Jim Wright, general manager of the Santa Barbara Symphony, reports sales up 8% from last year; a total subscription audience of 2,650 is expected to increase to 2,800 for its two series of 14 concerts. The San Diego Symphony, financially beleaguered in the past decade, reports sales up a healthy 4% from last season; that orchestra gives 64 concerts divided into eight series.

Only in Pasadena is the upward trend contradicted. Robert McMullin, executive director of the Pasadena Symphony, says, “Frankly, our sales are flat this year--going neither upwards nor down.

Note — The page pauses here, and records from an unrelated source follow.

Computed values

We ran r2SCAN+U, with Eu²⁺ and U = 5 eV on CaEu2H6 (space group P-62m) and found that its lowest empty 4f level in r2SCAN+U is 11.4 eV and its highest filled 4f level in r2SCAN+U is 1.4 eV.

When Be2CaEuO4 (space group I-4) is calculated with r2SCAN+U, with Eu²⁺ and U = 5 eV, the lowest empty 4f level in r2SCAN+U is 12.1 eV and the highest filled 4f level in r2SCAN+U is 1.6 eV.

When EuF3Li (space group R-3c) is calculated with r2SCAN+U, with Eu²⁺ and U = 5 eV, the lowest empty 4f level in r2SCAN+U is 14.8 eV and the highest filled 4f level in r2SCAN+U is 3.9 eV.

When EuCO3 (europous carbonate) (space group P2_1/m) is calculated with r2SCAN+U, with Eu²⁺ and U = 5 eV, the lowest empty 4f level in r2SCAN+U is 12.8 eV and the highest filled 4f level in r2SCAN+U is 2.1 eV.

When EuB4O6F2 (space group P-3) is calculated with r2SCAN+U, with Eu²⁺ and U = 5 eV, the lowest empty 4f level in r2SCAN+U is 13.6 eV and the highest filled 4f level in r2SCAN+U is 2.9 eV.

When Eu2O4Ti (space group I4/mmm) is calculated with r2SCAN+U, with Eu²⁺ and U = 5 eV, the lowest empty 4f level in r2SCAN+U is 12.7 eV and the highest filled 4f level in r2SCAN+U is 2.1 eV.

We ran r2SCAN+U, with Eu²⁺ and U = 5 eV on BEuInS3 (space group P-6) and found that its lowest empty 4f level in r2SCAN+U is 9.6 eV and its highest filled 4f level in r2SCAN+U is -0.8 eV.

We ran r2SCAN+U, with Eu²⁺ and U = 5 eV on Cl5Eu4H3 (space group P-42m) and found that its lowest empty 4f level in r2SCAN+U is 11.1 eV and its highest filled 4f level in r2SCAN+U is 0.8 eV.

We ran r2SCAN+U, with Eu²⁺ and U = 5 eV on EuFH (space group Pnma) and found that its lowest empty 4f level in r2SCAN+U is 12.2 eV and its highest filled 4f level in r2SCAN+U is 1.6 eV.

We ran r2SCAN+U, with Eu²⁺ and U = 5 eV on EuNaO4P (space group P1) and found that its lowest empty 4f level in r2SCAN+U is 12.6 eV and its highest filled 4f level in r2SCAN+U is 2.2 eV.

We ran r2SCAN+U, with Eu²⁺ and U = 5 eV on EuNa2O7Ta2 (space group I4/mmm) and found that its lowest empty 4f level in r2SCAN+U is 12.7 eV and its highest filled 4f level in r2SCAN+U is 1.9 eV.

When SrEuSe2 (space group P-3m1) is calculated with r2SCAN+U, with Eu²⁺ and U = 5 eV, the lowest empty 4f level in r2SCAN+U is 9.9 eV and the highest filled 4f level in r2SCAN+U is -0.5 eV.

When AlBrEu2S3 (space group P2_1) is calculated with r2SCAN+U, with Eu²⁺ and U = 5 eV, the lowest empty 4f level in r2SCAN+U is 10.7 eV and the highest filled 4f level in r2SCAN+U is 0.5 eV.

When EuH2O2 (space group P-3m1) is calculated with r2SCAN+U, with Eu²⁺ and U = 5 eV, the lowest empty 4f level in r2SCAN+U is 13.5 eV and the highest filled 4f level in r2SCAN+U is 2.9 eV.

When Ca3EuO4 (space group Pm-3m) is calculated with r2SCAN+U, with Eu²⁺ and U = 5 eV, the lowest empty 4f level in r2SCAN+U is 13.0 eV and the highest filled 4f level in r2SCAN+U is 2.5 eV.

When EuIrNi (space group P4_122) is calculated with r2SCAN+U, with Eu²⁺ and U = 5 eV, the lowest empty 4f level in r2SCAN+U is 8.7 eV and the highest filled 4f level in r2SCAN+U is -0.8 eV.

When AuEu2Ga4Pd3 (space group P-4m2) is calculated with r2SCAN+U, with Eu²⁺ and U = 5 eV, the lowest empty 4f level in r2SCAN+U is 8.9 eV and the highest filled 4f level in r2SCAN+U is -1.7 eV.

We ran r2SCAN+U, with Eu²⁺ and U = 5 eV on Eu2PO3N (space group P-3m1) and found that its lowest empty 4f level in r2SCAN+U is 9.6 eV and its highest filled 4f level in r2SCAN+U is -0.5 eV.

When Eu2IF3 (space group P4/nmm) is calculated with r2SCAN+U, with Eu²⁺ and U = 5 eV, the lowest empty 4f level in r2SCAN+U is 11.7 eV and the highest filled 4f level in r2SCAN+U is 1.3 eV.

When EuYBrF4 (space group I4/mmm) is calculated with r2SCAN+U, with Eu²⁺ and U = 5 eV, the lowest empty 4f level in r2SCAN+U is 12.7 eV and the highest filled 4f level in r2SCAN+U is 2.1 eV.

When Eu2(CO3)F2 (space group Fmm2) is calculated with r2SCAN+U, with Eu²⁺ and U = 5 eV, the lowest empty 4f level in r2SCAN+U is 12.9 eV and the highest filled 4f level in r2SCAN+U is 2.1 eV.

We ran r2SCAN+U, with Eu²⁺ and U = 5 eV on Cl3EuLi (space group R3c) and found that its lowest empty 4f level in r2SCAN+U is 12.0 eV and its highest filled 4f level in r2SCAN+U is 1.7 eV.

When EuGeLi2O4 (space group I-42m) is calculated with r2SCAN+U, with Eu²⁺ and U = 5 eV, the lowest empty 4f level in r2SCAN+U is 13.3 eV and the highest filled 4f level in r2SCAN+U is 2.7 eV.

We ran r2SCAN+U, with Eu²⁺ and U = 5 eV on Ba2EuO3 (space group R-3m) and found that its lowest empty 4f level in r2SCAN+U is 12.6 eV and its highest filled 4f level in r2SCAN+U is 2.2 eV.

Task: estimate the r2SCAN ΔSCF on r2SCAN+rVV10 geometries result for a C atom (bonded to N and 3 C) of gaseous tert-butylamine (tBuNH2) (isolated, in vacuum).
Answer: C 1s binding energy (referenced to the vacuum level, calibrated to one measured line) 291.48 eV, carbon 1s core-electron binding energy shift (ΔCEBE) from C bonded to 4 H in gaseous CH4 0.64 eV, ΔBE_initial(C 1s) vs. C bonded to 4 H in CH4(g) 1.59 eV and C 1s core-level shift minus its initial-state part, relative to C bonded to 4 H in gas-phase CH4 -0.95 eV

Task: estimate the BEEF-vdW on rescaled rev-vdW-DF2 geometries result for one magnesium atom incorporated in delta-phase Ni2Si at the nickel lattice site 4.4 Å below the (100) surface terminated by nickel (axis convention b < a < c) (remark: the same calculation in rev-vdW-DF2 missed its lab check on pure metals; the clean slab may be magnetic).
Answer: substitution energy of Mg for Ni relative to solid Mg and ferromagnetic bulk Ni 0.99 eV

Q: What does ωB97M-V//ωB97X-D3(BJ) give for the gas-phase dissociative electron attachment e⁻ + tBuOH → CH3C(CH2)(CH3)OH + H⁻ (parent molecule: tert-butanol) (remark: not checked against measurements)?
A: The thermochemical threshold at 0 K is 3.58 eV.

Task: estimate the r2SCAN meta-GGA result for Cu substituting for Al at the metastable form of the Σ5 (310)[001] symmetric tilt grain boundary in θ-CuAl2 (substituting for Al 1.5 Å from the boundary plane, one antisite atom per 0.91 nm²) (remark: not checked against measurements).
Answer: segregation energy from substitutional solution in the CuAl2 bulk (negative when the solute is bound) -0.50 eV

Task: estimate the ωB97M-V//ωB97X-D3(BJ) result for the dissociative (e,2e) reaction of gas-phase CoClBr leading to neutral CoCl and the Br⁺ ion (remark: not checked against measurements).
Answer: thermochemical threshold at 0 K 15.21 eV

Task: estimate the LAK on r2SCAN geometries result for an O atom (bonded to 2 Ga and 1 Zn; 3.61 Å from the defect) at interstitial H (charge +1; as a hydroxyl; nearest metals Ga at 2.4 Å, Ga at 2.4 Å, Ga at 2.7 Å, Ga at 2.8 Å and Ga at 3.2 Å) in a-InGaZnO (In:Ga:Zn = 1:2:1) (remark: such values missed their lab check; a learned potential made the glass; includes a lasting rearrangement of the glass).
Answer: ¹⁷O quadrupole coupling constant (C_Q) 4.65 MHz

Q: What does HSE06 on r2SCAN geometries give for a Ga atom (bonded to 4 O; 3.21 Å from the defect) at an O vacancy holding one H (charge -1; as H on metal; the missing O was bonded to 2 In and 1 Ga; nearest metals Ga at 1.7 Å, In at 2.6 Å, Ga at 3.2 Å, Zn at 3.3 Å and In at 3.5 Å) in low-density a-InGaZnO4 model with ρ = 4.75 g·cm⁻³ (remark: such values missed their lab check; a learned potential made the glass; it may ionize in a larger cell; metals trap two of the electrons, and in HSE06 such forms are almost never as stable as charge +1; the sign means little, as η is near 1)?
A: The gallium-71 quadrupolar coupling C_Q is 9.5 MHz.

Task: estimate the RPBE ΔSCF on r2SCAN+rVV10 geometries result for an S atom (bonded to H and C, and to 2 Mo of the surface) of intact adsorbed MeSH on clean Mo(110) surface (coverage 0.89 × 10¹⁴ cm⁻²) (remark: its lab check passed, but had no case like this; at best metastable, as a reacted form is lower).
Answer: S 2p3/2 binding energy (referenced to the Fermi level, calibrated to one measured line) 164.10 eV

Q: What does RPBE//rev-vdW-DF2 give for CH2NC* + O* → CHNC* + OH* on Ru(0001)?
A: The energy barrier measured from the isolated adsorbed reactants is 1.80 eV.

Q: What does PBE0-D3(BJ)//ωB97X-D3(BJ) give for the gas-phase dissociative electron attachment e⁻ + SiH(OMe)3 → SiH(OMe)2 + OCH3⁻ (remark: not checked against measurements)?
A: The thermochemical threshold at 0 K is 3.52 eV.

Task: estimate the binary-encounter-Bethe (BEB) theory on Hartree-Fock orbitals with an ωB97M-V threshold result for gaseous THF (name: tetrahydrofuran).
Answer: maximum total EI cross section 11.4 Å²

Task: estimate the HSE06 hybrid DFT result for an O vacancy near the interface of Al2O3 on GaN(0001) (1.1 Å into the amorphous Al2O3 from interface 2, the N face, (000-1), of GaN against Al2O3, at a site bonded to 3 Al) (remark: one site in one model; this method missed its lab check).
Answer: isotropic 27Al hyperfine splitting constant of the atom bearing the most spin density, in the +1 charge state 278.2 MHz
Simulation summary

According to rev-vdW-DF2, a free-standing 2D crystal of monoclinic InGa5Te6 [Cm] (number of layers: 1) (remark: doubtful: it includes the strain energy of another functional's geometry) has a formation energy of -0.2 eV per atom.
According to DFT (PBEsol), a neutral As antisite on the Ga site in rhombohedral In3GaPAs3 [R3m] (cell size N_atoms = 32) (remark: doubtful) has a net spin moment of the cell of 0.166 μB and a largest spin moment on one atom of 0.023 μB.
At the HSE06@PBE level, a free-standing 2D crystal of monoclinic ordered In0.5Ga0.5Se [Cm] (2-layer slab) shows a calculated smallest direct gap of 1.876 eV.
According to RPBE, the (10-10) surface plane of trigonal Zr3CN2 [P-3m1] (t_film = 5.6 Å) (remark: doubtful: it includes the strain energy of another functional's geometry) has a surface energy of 2.5 J/m².
At the MACE-MPA-0 (machine-learned potential) level, a neutral W antisite on the Ti site in tetragonal TiWAl6 [P4/mmm] (relative to the pure elements, supercell of 32 atoms) shows a formation energy of 0.9 eV.
At the MACE-MPA-0 (machine-learned potential) level, the (100) surface plane of tetragonal WMnAs [P4/nmm] (t_film = 5.7 Å) shows a surface energy of 1.5 J/m².
According to DFT (LDA), rhombohedral KRbSn2O3 [R-3m] has a formation energy of -1.7 eV per atom.
At the DFT (r2SCAN) level, cubic ordered Zn0.25Cd0.75O [Pm-3m] shows a density of 7.851 g/cm³, a mean distance to the nearest neighbour of 2.311 Å, a lattice constant a of 4.621 Å, a mean distance from Cd to its 6 nearest neighbours of 2.311 Å and a mean distance from Zn to its 6 nearest neighbours of 2.311 Å.
According to PBEsol+D3(BJ), NaLi2Ga3S3Se3 [P31m] has a calculated band gap of 0.8 eV.
According to MACE-MPA-0 (machine-learned potential), Ru2Al3 [I4/mmm] has a volume of 14 Å³ per atom.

“That isn’t necessarily bad news, since last season we enjoyed a substantial increase of 14% over the previous season. I think this happens. Unless one has a new conductor or a new auditorium or some kind of novelty, sales tend to be cyclical--that is, some years they move one way and some years, the other. One thing is for sure: Our subscribers, who number just over 2,000, are holding tight.”

In an informal survey of other Southland musical institutions, the trend continues: Subscriptions--the financial backbone of these organizations--are increasing or holding steady.

Samuel Lurie, a spokesman for the Ambassador Foundation, which sponsors 99 concerts and 29 series at Ambassador Auditorium in Pasadena, says: “It’s my understanding that we are certainly not feeling any effects of a recession. Some of our series are up in sales, some down, but overall we are steady, and pretty much where we have been in the past two seasons at this point.”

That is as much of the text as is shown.